What is now in shortest supply when it comes to understanding the Palestinian-Israeli predicament are new ways of thinking, new questions, and new problem statements, anchored in the reality of a single (albeit non-democratic) state ruling (in different ways) all the populations between the Jordan River and the Mediterranean Sea. Our goal is to develop questions, methods, and conceptual and theoretical approaches attuned to the one-state reality. This will likely require a shift toward longer time frames for the posing and examination of trends, dynamics, and possible outcomes. It will mean shifting categories and questions so that topics that researchers in this area have been accustomed to treating as significant, but are now uninteresting and unproductive of new insights, are replaced by unfamiliar but, under now prevailing circumstances, appropriate and stimulating.

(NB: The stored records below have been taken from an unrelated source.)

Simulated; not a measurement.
{"formula": "TlNbO(P2O7)", "space_group": "P2_1/c", "property": "band gap", "method": {"name": "HSE06, without phonons or spin–orbit coupling, but for the values that name the coupling", "program": "dft"}, "notes": ["The change that spin–orbit coupling makes to the gap is from HSE06 made self-consistent with it.", "Coordinates of k are in the reciprocal axes of the conventional cell."], "caution": "The crystal's structure or ground state is in some doubt; see the notes after the results.", "structure": {"cell": {"a": 5.081, "b": 12.828, "c": 12.047, "beta": 111.08}, "sites": [["Tl", "4e", 0.2454, 0.1147, 0.0221], ["Nb", "4e", 0.4061, 0.0736, 0.7029], ["P", "4e", 0.0797, 0.7516, 0.7915], ["P", "4e", 0.191, 0.0865, 0.3867], ["O", "4e", 0.0632, 0.5157, 0.134], ["O", "4e", 0.0759, 0.2002, 0.3401], ["O", "4e", 0.1589, 0.2017, 0.6762], ["O", "4e", 0.2351, 0.6663, 0.3761], ["O", "4e", 0.2557, 0.6651, 0.7649], ["O", "4e", 0.3558, 0.0504, 0.3092], ["O", "4e", 0.3653, 0.1011, 0.5152], ["O", "4e", 0.4551, 0.0541, 0.8517]], "relaxed_in": "r²SCAN", "starting_structure": "a calculated one from the Materials Project"}, "values": {"band_gap_eV": 4.14, "gap_type": "indirect", "valence_top_at": "zone-boundary point k = (0.5, 0, 0)", "conduction_bottom_at": "Γ", "least_direct_gap_eV": 4.39, "least_direct_gap_at": "Γ", "band_gap_with_spin_orbit_eV": 4.13, "least_direct_gap_with_spin_orbit_eV": 4.38}, "ground_state": {"method": "r²SCAN", "program": "dft", "energy_above_hull_meV_per_atom": 5, "band_gap_eV": 3.32, "band_gap_with_spin_orbit_eV": 3.31, "magnetic_order": "none"}, "notes_on_the_results": {"notes": ["The remaining notes are on the crystal's structure and ground state.", "The crystal lies 5 meV per atom above another structure of this formula, one from OQMD in space group C2/m."], "on_the_method": {"known_error": "In our tests on 35 oxides of early transition metals to which it gave over 4 eV, HSE06's gap was always wider than the measured one, mostly an edge of absorption, by 1.0 eV on average."}}, "run_times": {"this_property": ["HSE06 single point with band energies (48 atoms, 8 k-points, bands at 5 k-points): 35 s on 32 vCPUs (AMD EPYC).", "HSE06 single point with band energies (48 atoms, 6 k-points, bands at 1 k-point): 28 s on 16 vCPUs (AMD EPYC).", "HSE06+SOC single point with band energies (48 atoms, 6 k-points, bands at 1 k-point): 99 s on 32 vCPUs (AMD EPYC).", "Together these used 79 vCPU-minutes."]}}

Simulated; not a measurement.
{"formula": "Fe2(TeO3)Cl2", "space_group": "P2_1/m", "property": "band gap", "method": {"name": "HSE06, without phonons or spin–orbit coupling, but for the values that name the coupling", "program": "dft", "known_error": "In our tests on 44 magnetic insulators of 3d metals, HSE06 missed the measured gap, mostly an edge of absorption, by 0.7 eV on average, and was usually too wide."}, "notes": ["Whether the gap is direct is judged in the zone of the magnetic cell, which is twice as large as the crystal's primitive cell and folds its bands.", "Excitations within a partly filled d shell can absorb light far below this gap.", "That is with the moments along c, and is only an estimate, since a magnet's band edges may be other states in the two methods.", "The remaining notes are on the crystal's structure and ground state.", "r²SCAN+U+rVV10 can choose the wrong magnetic order, or give one to a crystal that really has none."], "structure": {"cell": {"a": 5.141, "b": 6.732, "c": 8.122, "beta": 105.84}, "sites": [["Fe", "2a", 0, 0, 0], ["Fe", "2e", 0.2677, 0.25, 0.7886], ["O", "2e", 0.2695, 0.25, 0.0784], ["O", "4f", 0.2447, 0.5406, 0.8417], ["Te", "2e", 0.6047, 0.25, 0.2567], ["Cl", "2e", 0.1644, 0.25, 0.4853], ["Cl", "2e", 0.7492, 0.25, 0.7822]], "relaxed_in": "r²SCAN+U+rVV10 (U = 2.5 eV on Fe)", "starting_structure": "a guess, made by putting other elements into another crystal's structure, and relaxing or resizing it with learned potentials"}, "values": {"band_gap_eV": 3.25, "gap_type": "direct", "least_direct_gap_eV": 3.25, "band_gap_with_spin_orbit_eV": 3.21, "sizes_of_the_largest_moments_within_atomic_spheres_μB": {"Fe": 3.42}}, "ground_state": {"method": "r²SCAN+U+rVV10", "program": "dft", "energy_above_hull_meV_per_atom": 5, "band_gap_eV": 2.68, "band_gap_with_spin_orbit_eV": 2.64, "magnetic_order": "antiferromagnetic"}, "notes_on_the_results": {"notes": ["The gap with spin–orbit coupling is HSE06's, less the 0.04 eV that the coupling takes from the gap in r²SCAN+U+rVV10 on this structure."]}, "run_times": {"this_property": ["HSE06 single point with band energies (32 atoms, 18 k-points, bands at 6 k-points, spin-polarised): 2.4 min on 32 vCPUs (Intel Xeon)."]}}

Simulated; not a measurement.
{"formula": "Nb4GaGeC2", "space_group": "P-6m2", "property": "orbital make-up of the electronic states", "method": {"name": "r²SCAN, with Löwdin's projections of the states", "program": "our DFT code", "known_error": "In our tests on 61 crystals, our DFT code and VASP agreed within 0.05 eV on a centre and 1 point on a share nine times in ten, but another choice of orbitals often changes a share by 10 to 60% of itself, and typically moves a centre by 0.1 eV, or by 0.3 for an early metal's d and 0.7 for a metal's p."}, "notes": ["Our DFT code projects the states on free atoms' orbitals, made orthogonal by Löwdin's method, and our own script averages over energy, so counts and shares are approximate.", "A shell's centre is the mean energy of the middle 80% of its filled states, over all its element's atoms, and its marks are the means around their 10% and 90% points. Its count includes its share of the bonds, so a formally empty shell has one too.", "Energies are from the Fermi level, and states are counted down to −17 eV. A shell may have gaps between its marks, so its centre is a mean and needn't be a level. Weight in a distant band can pull a mark far out, and the centre too.", "Densities of states are of both spins, and are converged to about 5%, except beside narrow peaks and in dips. Those at the Fermi level are averaged over about 0.1 eV, so beside a steep edge they take in its tail.", "The rest of the states lies in shells that aren't named, such as most elements' outer s, or in no orbital, as between the atoms. Most metals' empty p shells aren't projected on, so their neighbours' counts and shares take in part of that weight."], "structure": {"cell": {"a": 3.202, "c": 12.979}, "sites": [["Nb", "2g", 0, 0, 0.3468], ["Nb", "2h", "1/3", "2/3", 0.1635], ["Ga", "1a", 0, 0, 0], ["Ge", "1d", "1/3", "2/3", 0.5], ["C", "2i", "2/3", "1/3", 0.2542]], "relaxed_in": "r²SCAN", "starting_structure": "a calculated one, made by putting other elements into a structure from the Materials Project or the Crystallography Open Database and relaxing it with the learned potential PET-OMat"}, "values": {"filled_shells": {"Nb 4d": {"electrons_per_atom": 4.1, "centre_eV": -3.3, "lower_mark_eV": null, "upper_mark_eV": -0.6}, "Ga 4s": {"electrons_per_atom": 1.1, "centre_eV": -6.45, "lower_mark_eV": -8.6, "upper_mark_eV": -3.7}, "Ga 4p": {"electrons_per_atom": 2.1, "centre_eV": -2.84, "lower_mark_eV": -7.0, "upper_mark_eV": -1.2}, "Ge 4s": {"electrons_per_atom": 1.3, "centre_eV": -9.07, "lower_mark_eV": -10.8, "upper_mark_eV": -5.5}, "Ge 4p": {"electrons_per_atom": 2.7, "centre_eV": -3.32, "lower_mark_eV": -6.8, "upper_mark_eV": -1.0}, "C 2p": {"electrons_per_atom": 3.1, "centre_eV": -4.7, "lower_mark_eV": -6.0, "upper_mark_eV": -3.3}}, "states_at_the_fermi_level_per_eV_per_atom": 0.34, "mean_states_per_eV_per_atom_in_ranges_from_the_fermi_level": {"−1.5 to 0 eV": 0.37, "−0.3 to 0 eV": 0.4, "0 to 0.3 eV": 0.39, "0 to 1.5 eV": 0.47}, "shares_at_the_fermi_level_percent": {"Nb 4d": 73, "Ge 4p": 10, "C 2p": 6, "Ga 4p": 6, "Ge 4s": 1, "Ga 4s": 1, "the rest": 3}, "states_at_the_fermi_level_per_eV_per_atom_of_its_element": {"Nb 4d": 0.5, "Ga 4s": 0.028, "Ga 4p": 0.16, "Ge 4s": 0.032, "Ge 4p": 0.29, "C 2p": 0.083}}, "ground_state": {"method": "r²SCAN", "program": "our DFT code", "energy_above_hull_meV_per_atom": 16, "magnetic_order": "none"}, "notes_on_the_results": {"notes": ["Part of Nb 4d lies far down, among the s bands, which pull its lower mark down to −8.0 eV, so that isn't given as a value.", "Within 1.5 eV of the Fermi level the density of states, per eV and atom and averaged over about 0.1 eV, is highest (0.59) at −0.40 eV. Within 1.5 eV of the Fermi level it is lowest (0.27) at −1.45 eV."]}, "run_times": {"this_property": ["Our DFT code, r²SCAN single point with density of states (8 atoms, 507 k-points, 2,880-point k-mesh for the density of states): 53 s on 4 vCPUs (AMD EPYC)."]}}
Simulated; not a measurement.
{"formula": "MnPdPt2", "space_group": "P4/mmm", "property": "altermagnetism and spin splitting", "method": {"name": "r²SCAN", "program": "dft", "known_error": "Its classing of a given order agreed with a second analysis for all 137 antiferromagnets in our tests, so it is as sure as the calculated order and structure."}, "notes": ["In the calculated order, spins are opposed in all of the Mn–Mn pairs at 2.77 Å and in none at 3.91 Å. The real crystal's pattern can be another.", "The values leave out spin–orbit coupling.", "The remaining notes are on the crystal's structure and ground state.", "r²SCAN can give a metal moments that are too large, or that the real one lacks, and can choose the wrong order."], "caution": "The crystal's structure or ground state is in some doubt; see the notes after the results.", "structure": {"cell": {"a": 2.766, "c": 7.769}, "sites": [["Mn", "1a", 0, 0, 0], ["Pd", "1b", 0, 0, 0.5], ["Pt", "2h", 0.5, 0.5, 0.2377]], "relaxed_in": "r²SCAN", "starting_structure": "a calculated one from the Alexandria database"}, "values": {"is_altermagnet": false, "largest_spin_moment_within_a_sphere_μB": 3.94}, "ground_state": {"method": "r²SCAN", "program": "dft", "energy_above_hull_meV_per_atom": 30, "magnetic_order": "antiferromagnetic"}, "notes_on_the_results": {"notes": ["It isn't an altermagnet, since a translation takes one spin's atoms to the other's, which makes the two spins' bands the same at every k-point. None of the orders that were searched is one.", "The remaining notes are on the crystal's structure and ground state.", "Another structure of this formula, one from Alexandria in space group P4/mmm too but with its atoms arranged differently, lies 30 meV per atom below the crystal."]}}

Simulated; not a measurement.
{"formula": "Zr2TiN2", "space_group": "C2/m", "property": "electric field gradients and quadrupole couplings", "method": {"name": "r²SCAN", "program": "dft", "known_error": "In our tests on 74 crystals, 83 quadrupole couplings of various elements lay typically 10% from the measured ones, and within 25% four times in five, though small ones can be far off."}, "notes": ["The gradients are for atoms at rest. Vzz is the tensor's principal value of largest size. A coupling is the size of eQVzz/h, for the isotope's tabulated quadrupole moment Q (Stone, IAEA, INDC(NDS)-0833, 2021). A site's number counts its element's sites in the structure's order."], "caution": "Some of these results are doubtful; see the notes after them.", "values": {"sites": {"Zr1": {"Vzz_1e21_V_per_m2": -4.53, "asymmetry": 0.02, "isotope": "91Zr", "quadrupole_coupling_size_MHz": 19.3, "highest_NQR_line_MHz": 5.78}, "Zr2": {"Vzz_1e21_V_per_m2": 3.0, "asymmetry": 0.59, "isotope": "91Zr", "quadrupole_coupling_size_MHz": 12.8, "highest_NQR_line_MHz": 3.61}, "Ti": {"Vzz_1e21_V_per_m2": -6.49, "asymmetry": 0.37, "isotope": "49Ti", "quadrupole_coupling_size_MHz": 38.8, "highest_NQR_line_MHz": 8.19}, "N1": {"Vzz_1e21_V_per_m2": -1.67, "asymmetry": 0.18, "Vzz_axis": "along its bonds to Ti and Zr", "isotope": "14N", "quadrupole_coupling_size_MHz": 0.826, "highest_NQR_line_MHz": 0.656}, "N2": {"Vzz_1e21_V_per_m2": 1.33, "asymmetry": 0.4, "Vzz_axis": "along b", "isotope": "14N", "quadrupole_coupling_size_MHz": 0.658, "highest_NQR_line_MHz": 0.559}}}, "structure": {"cell": {"a": 10.166, "b": 4.685, "c": 6.212, "beta": 114.15}, "sites": [["Zr", "4i", 0.0176, 0, 0.2626], ["Zr", "4i", 0.3267, 0, 0.8972], ["Ti", "4i", 0.3529, 0, 0.3955], ["N", "4i", 0.172, 0, 0.0894], ["N", "4i", 0.4938, 0, 0.7423]], "relaxed_in": "r²SCAN", "starting_structure": "a calculated one from the Alexandria database"}, "ground_state": {"method": "r²SCAN", "program": "dft", "energy_above_hull_meV_per_atom": 9, "magnetic_order": "none"}, "notes_on_the_results": {"notes": ["By Löwdin's projections, N1's p orbital along the axis of Vzz holds 1.44 electrons, and the two across it 1.40 each on average; N2's p orbital along the axis of Vzz holds 1.39 electrons, and the two across it 1.42 each on average. These counts move charge from anions to cations, so they compare only between sites with like neighbours, and to about 0.03 electron. In our tests an imbalance of under 0.2 electron followed the gradient poorly.", "At Zr1, Zr2 and Ti, a coarser mesh of k-points may change the gradient by up to a quarter, or by 0.04 × 10²¹ V/m² where it is small."]}, "run_times": {"this_property": ["r²SCAN single point with electric field gradients, 2 runs (10 atoms): 16 s (1,470 k-points) and 32 s (3,159 k-points) on 16 vCPUs (AMD EPYC).", "r²SCAN single point (10 atoms, 768 k-points): 12 s on 16 vCPUs (AMD EPYC).", "Together these used 16 vCPU-minutes."]}}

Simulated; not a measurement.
{"formula": "La(OH)2Cl", "space_group": "Pnma", "property": "band gap", "method": {"name": "HSE06, without phonons or spin–orbit coupling, but for the values that name the coupling", "program": "dft"}, "values": {"band_gap_eV": 6.33, "gap_type": "direct", "valence_top_at": "Γ", "conduction_bottom_at": "Γ", "least_direct_gap_eV": 6.33, "band_gap_with_spin_orbit_eV": 6.3}, "structure": {"cell": {"a": 12.691, "b": 3.986, "c": 6.326}, "sites": [["La", "4c", 0.0671, 0.25, 0.2465], ["O", "4c", 0.0419, 0.25, 0.6364], ["O", "4c", 0.4171, 0.25, 0.4999], ["H", "4c", 0.11, 0.25, 0.7053], ["H", "4c", 0.3479, 0.25, 0.4363], ["Cl", "4c", 0.2755, 0.25, 0.9373]], "relaxed_in": "r²SCAN", "starting_structure": "a guess, made by putting other elements into another crystal's structure, and relaxing or resizing it with learned potentials"}, "ground_state": {"method": "r²SCAN", "program": "dft", "energy_above_hull_meV_per_atom": 0, "band_gap_eV": 5.09, "magnetic_order": "none"}, "notes_on_the_results": {"notes": ["The gap with spin–orbit coupling is HSE06's, less the 0.03 eV that the coupling takes from the gap in r²SCAN on this structure."], "on_the_method": {"known_error": "In our tests on 19 crystals other than halides to which it gave over 6 eV, HSE06 missed the measured gap, mostly an edge of absorption, by 0.65 eV on average, and was usually too narrow."}}, "run_times": {"this_property": ["HSE06 single point with band energies (24 atoms, 30 k-points, bands at 6 k-points): 10 s on 16 vCPUs (AMD EPYC).", "r²SCAN+SOC single point with band energies (24 atoms, 30 k-points, with a search for the band edges over many further k-points): 24 s on 16 vCPUs (Intel Xeon).", "Together these used 9.1 vCPU-minutes.", "Of these, the runs added for a study of the band edges with spin–orbit coupling (methods run: r²SCAN+SOC) used 6.4 vCPU-minutes.", "A calculation may also rest on runs that weren't added for it."]}}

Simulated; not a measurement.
{"formula": "LaNiCuAs2", "space_group": "I-4m2", "property": "plasma frequency and Fermi velocity", "method": {"name": "r²SCAN", "program": "The DFT code and BoltzTraP2 26.3.1", "known_error": "In our tests on 28 metals, its plasma frequencies missed the measured ones by 13% in the median and were mostly too high, most of all in the magnets Fe and FeSn, at 1.7 and 2.6 times the measured."}, "notes": ["BoltzTraP2 interpolated the bands from 210 irreducible k-points. The sums over the Fermi surface are at 300 K, without spin–orbit coupling. The plasma frequency is Drude's, unscreened. All electrons are taken to have one mean free path λ, which isn't calculated. Correlations that make electrons heavier are left out."], "values": {"plasma_frequency_eV": 3.97, "rms_fermi_velocity_1e5_m_per_s": 4.6, "resistivity_times_mean_free_path_1e-16_ohm_m2": 15.1, "lowest_plasma_frequency_eV": 3.78, "highest_plasma_frequency_eV": 4.07, "resistivity_times_mean_free_path_along_best_axis_1e-16_ohm_m2": 14.6, "resistivity_times_mean_free_path_along_worst_axis_1e-16_ohm_m2": 16.1}, "structure": {"cell": {"a": 4.052, "c": 11.005}, "sites": [["La", "2a", 0, 0, 0], ["Ni", "2c", 0, 0.5, 0.25], ["Cu", "2d", 0, 0.5, 0.75], ["As", "4e", 0, 0, 0.3653]], "relaxed_in": "r²SCAN", "starting_structure": "a calculated one from the Alexandria database"}, "ground_state": {"method": "r²SCAN", "program": "dft", "energy_above_hull_meV_per_atom": 56, "magnetic_order": "none"}, "notes_on_the_results": {"notes": ["The plasma frequency is 4.07 eV in the ab plane and 3.78 along c, with a root mean square of 3.97. On their own k-mesh, these sums have 0.52 states per eV and atom at the Fermi level.", "The resistivity times λ is 14.6 × 10⁻¹⁶ Ω m² in the ab plane and 16.1 along c, with a harmonic mean of 15.1."]}, "run_times": {"this_property": ["r²SCAN single point with band energies, 3 runs (5 atoms, 512 k-points): from 14 s (bands at 89 k-points) to 36 s (bands at 320 k-points) on 4 vCPUs (AMD EPYC), summing to 74 s.", "BoltzTraP2, band interpolation and Boltzmann transport, 2 runs (5 atoms, 3 bands): 5 s (89 irreducible k-points) and 6 s (210 irreducible k-points) on 4 vCPUs (Intel Xeon).", "Together these used 5.7 vCPU-minutes."]}}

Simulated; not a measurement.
{"formula": "BaGeTeO6", "space_group": "P-31c", "property": "electric field gradients and quadrupole couplings", "method": {"name": "r²SCAN", "program": "dft", "known_error": "In our tests on 74 crystals, 83 quadrupole couplings of various elements lay typically 10% from the measured ones, and within 25% four times in five, though small ones can be far off."}, "notes": ["The gradients are for atoms at rest. Vzz is the tensor's principal value of largest size. A coupling is the size of eQVzz/h, for the isotope's tabulated quadrupole moment Q (Stone, IAEA, INDC(NDS)-0833, 2021).", "Spin–orbit coupling is left out, which can move the gradients at and beside Te. In our tests it moved some heavy elements' by next to nothing, and Bi's in Bi₂Se₃ by over half.", "The remaining notes are on the crystal's structure and ground state.", "The gap in r²SCAN is typically 20 to 30% too narrow, by our tests."], "values": {"sites": {"Ba": {"Vzz_1e21_V_per_m2": -15.2, "asymmetry": 0.0, "isotope": "137Ba", "quadrupole_coupling_size_MHz": 86.8, "highest_NQR_line_MHz": 43.4}, "Ge": {"Vzz_1e21_V_per_m2": 0.84, "asymmetry": 0.0, "isotope": "73Ge", "quadrupole_coupling_size_MHz": 3.98, "highest_NQR_line_MHz": 0.663}, "Te": {"Vzz_1e21_V_per_m2": 2.4, "asymmetry": 0.0}, "O": {"Vzz_1e21_V_per_m2": 10.1, "asymmetry": 0.79, "Vzz_axis": "at 57° to its shortest bond (to Ge)", "isotope": "17O", "quadrupole_coupling_size_MHz": 6.27, "highest_NQR_line_MHz": 1.72}}}, "structure": {"cell": {"a": 5.11, "c": 11.698}, "sites": [["Ba", "2b", 0, 0, 0], ["Ge", "2c", "1/3", "2/3", 0.25], ["Te", "2d", "2/3", "1/3", 0.25], ["O", "12i", 0.0039, 0.3886, 0.1572]], "relaxed_in": "r²SCAN", "starting_structure": "a calculated one from the Alexandria database"}, "ground_state": {"method": "r²SCAN", "program": "dft", "energy_above_hull_meV_per_atom": 0, "magnetic_order": "none"}, "notes_on_the_results": {"notes": ["By Löwdin's projections, O's p orbital along the axis of Vzz holds 1.50 electrons, and the two across it 1.77 each on average. These counts move charge from anions to cations, so they compare only between sites with like neighbours, and to about 0.03 electron. In our tests such counts followed large changes of a gradient, but not always those of about 10%."]}, "run_times": {"this_property": ["r²SCAN single point with electric field gradients (18 atoms, 256 k-points): 14 s on 4 vCPUs (AMD EPYC).", "r²SCAN single point (18 atoms, 256 k-points): 25 s on 4 vCPUs (AMD EPYC).", "Together these used 2.6 vCPU-minutes."]}}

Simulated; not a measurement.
{"formula": "SrZrSb", "space_group": "P4/nmm", "property": "electric field gradients and quadrupole couplings", "method": {"name": "r²SCAN+rVV10", "program": "dft", "known_error": "In our tests on 74 crystals, none a known magnet or with a U, 83 quadrupole couplings lay typically 10% from the measured ones, but small ones can be far off, and in four salts with nearly degenerate d orbitals Fe's Mössbauer splittings were mostly 1.6 to 3 times too large."}, "notes": ["The gradients are for atoms at rest. Vzz is the tensor's principal value of largest size. A coupling is the size of eQVzz/h, for the isotope's tabulated quadrupole moment Q (Stone, IAEA, INDC(NDS)-0833, 2021).", "Spin–orbit coupling is left out, which can move the gradients at and beside Sb. In our tests it moved some heavy elements' by next to nothing, and Bi's in Bi₂Se₃ by over half.", "The gradients are those of the magnetic state, whose order, uneven filling of the orbitals or slight distortion can give a site a gradient or an asymmetry that the structure's symmetry forbids. Where it makes a site's atoms differ, the largest is given. An NQR line leaves out the hyperfine field of that order, which would split it."], "caution": "Some of these results are doubtful; see the notes after them.", "structure": {"origin_choice": 2, "cell": {"a": 4.474, "c": 8.722}, "sites": [["Sr", "2c", 0.25, 0.25, 0.3446], ["Zr", "2a", 0.75, 0.25, 0], ["Sb", "2c", 0.25, 0.25, 0.7599]], "relaxed_in": "r²SCAN+rVV10", "starting_structure": "a calculated one from the Alexandria database"}, "values": {"sites": {"Sr": {"Vzz_1e21_V_per_m2": -2.7, "asymmetry": 0.0, "isotope": "87Sr", "quadrupole_coupling_size_MHz": 19.9, "highest_NQR_line_MHz": 3.32}, "Zr": {"Vzz_1e21_V_per_m2": 3.12, "asymmetry": 0.03, "isotope": "91Zr", "quadrupole_coupling_size_MHz": 13.3, "highest_NQR_line_MHz": 3.99}, "Sb": {"Vzz_1e21_V_per_m2": 4.13, "asymmetry": 0.0, "Vzz_axis": "along c", "isotope": "121Sb", "quadrupole_coupling_size_MHz": 54.3, "highest_NQR_line_MHz": 16.3}}}, "ground_state": {"method": "r²SCAN+rVV10", "program": "dft", "energy_above_hull_meV_per_atom": 87, "magnetic_order": "antiferromagnetic", "kind_of_order_is_decided_in_this_method": false}, "notes_on_the_results": {"notes": ["By Löwdin's projections, Sb's p orbital along the axis of Vzz holds 1.30 electrons, and the two across it 1.30 each on average. These counts move charge from anions to cations, so they compare only between sites with like neighbours, and to about 0.03 electron. In our tests an imbalance of under 0.2 electron followed the gradient poorly.", "At Sr and Zr, a coarser mesh of k-points may change the gradient by up to a quarter, or by 0.04 × 10²¹ V/m² where it is small.", "The remaining notes are on the crystal's structure and ground state.", "The magnetic order is undecided, since the lowest states are too close to rank with confidence. Only some starts reach its moments, and DFT often gives such a metal moments that the real one lacks, so this one's may not be real."]}, "run_times": {"this_property": ["r²SCAN+rVV10 single point with electric field gradients, 2 runs (12 atoms, spin-polarised): 1.7 min (270 k-points) and 3.5 min (500 k-points) on 16 vCPUs (Intel Xeon).", "r²SCAN+rVV10 single point (12 atoms, 256 k-points, spin-polarised): 2.0 min on 16 vCPUs (AMD EPYC).", "Together these used 1.9 vCPU-hours."]}}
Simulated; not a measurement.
{"formula": "ZrAu2", "space_group": "I4/mmm", "property": "surface energy and work function", "of": {"face": "(1 0 1)", "terminations": ["half a plane of Au, with Zr at 1.10 Å beneath it as cut", "half a plane of Au, with Au at 1.11 Å beneath it as cut"]}, "method": {"name": "r²SCAN on a slab", "program": "dft", "known_error": "In our r²SCAN tests on four faces of Fe and Ni, work functions were 0.25 to 1.0 eV too low, and Fe's mean surface energy matched measurement; other magnets' are untested."}, "notes": ["The slab was started in the crystal's magnetic order, and no other was tried at the face.", "The surface stress is rough: in our test on one face of a metal, it went from 0.8 to 1.9 N/m with the mesh and the thickness.", "The cut leaves half of one plane on each side, and a face that ends in a whole plane can have very different values.", "The slab's two sides differ, so its energy and stress are their means, and any pair of numbers is in the order of the terminations.", "The slab is bare and stoichiometric. A learned potential (PET-OMat) chose its cut and starting positions, from which r²SCAN relaxed it, with its middle held. A reconstruction may have been missed, and no other thickness was tried.", "The values leave out spin–orbit coupling."], "caution": "The crystal's structure or ground state is in some doubt; see the notes after the results.", "values": {"mean_surface_energy_J_per_m2": 1.77, "work_function_eV": [4.28, 4.66], "mean_tensile_surface_stress_averaged_over_directions_N_per_m": 1.1, "outer_atoms_move_out_from_slab_middle_A": [{"Au": -0.12}, {"Au": -0.21}]}, "structure": {"cell": {"a": 3.572, "c": 8.819}, "sites": [["Zr", "2a", 0, 0, 0], ["Au", "4e", 0, 0, 0.3317]], "relaxed_in": "r²SCAN", "starting_structure": "a calculated one from the Materials Project", "slab": {"atoms": 48, "thickness_A": 13.2, "surface_cell": {"a": 7.14, "b": 9.52, "gamma": 90.0}}}, "ground_state": {"method": "r²SCAN", "program": "dft", "energy_above_hull_meV_per_atom": 0, "magnetic_order": "antiferromagnetic", "kind_of_order_is_decided_in_this_method": false}, "notes_on_the_results": {"notes": ["The cut breaks 26.5 Zr–Au (2.93 Å), 14.7 Au–Au (2.91 to 2.97 Å) and 5.9 Zr–Zr (3.57 Å) bonds per nm², for the two new faces together.", "Another cut of this face gives 1.8 J/m², as the mean of its two sides.", "Another cut of this face gives 1.8 J/m².", "The remaining notes are on the crystal's structure and ground state.", "The magnetic order is undecided, since the lowest states are too close to rank with confidence. DFT often gives a metal weak moments that the real one lacks, so this one's may not be real."]}, "run_times": {"this_property": ["The learned potential PET-OMat, first guess at the structure, which DFT may not use (6 atoms): 9 s on 4 vCPUs (AMD EPYC).", "The learned potential PET-OMat, screening and relaxations of candidate slabs, 3 runs (at most 96 atoms): from 14 s (1 face) to 68 s (12 faces) on 16 vCPUs (Intel Xeon), summing to 1.8 min.", "r²SCAN relaxation in a fixed cell, 6 runs (spin-polarised, cell with vacuum): from 49 s (12 atoms, 121 k-points, 6 steps) to 10 min (48 atoms, 24 k-points, 6 steps) on 16 vCPUs (AMD EPYC), summing to 17 min.", "r²SCAN single point, 9 runs (spin-polarised): from 13 s (6 atoms, 2,048 k-points) to 7.8 min (48 atoms, 48 k-points, cell with vacuum) on 16 vCPUs (AMD EPYC), summing to 15 min.", "Together these used 8.9 vCPU-hours.", "These runs were for 5 cuts of its faces together."]}}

We are interested in manuscripts that ask questions about the current and future implications of the one-state reality. For example: How can political relations among hostile populations be transformed when the political arena is integrated in reality, if not as a matter of formal legislation? What form, and across what time frame, does democratization take when the problem is integrating large previously excluded populations from the demos rather than replacing autocracy with democracy? What are the limits of designed or architected visions as guides or contributors toward stable “solutions,” as opposed to thinking about outcomes as emergent or evolutionary processes shaped by unintended consequences of partially successful or failed projects? How do specific issues traditionally considered within the context of Israeli-Palestinian relations present themselves differently once the occupation is imagined as ending, not through disengagement but through integration or system transformation—issues such as Jerusalem, demography, secular-religious relations, the meaning of the “Jewishness” of the state; the option of annexation; the significance of Jewish settlement (on one side of the Green Line or the other); the implications of the inclusion of the Gaza Strip as a kind of “prison” within, not outside, of the State of Israel; the opportunities for Jews and Arabs to manipulate and exploit gaps between an official regime of separation into different entities: “State of Israel,” expanded East Jerusalem, the Golan Heights, “Area A,” Area B,” and Area C” and the Gaza Strip vs. the actual fact of continuous Israeli state domination.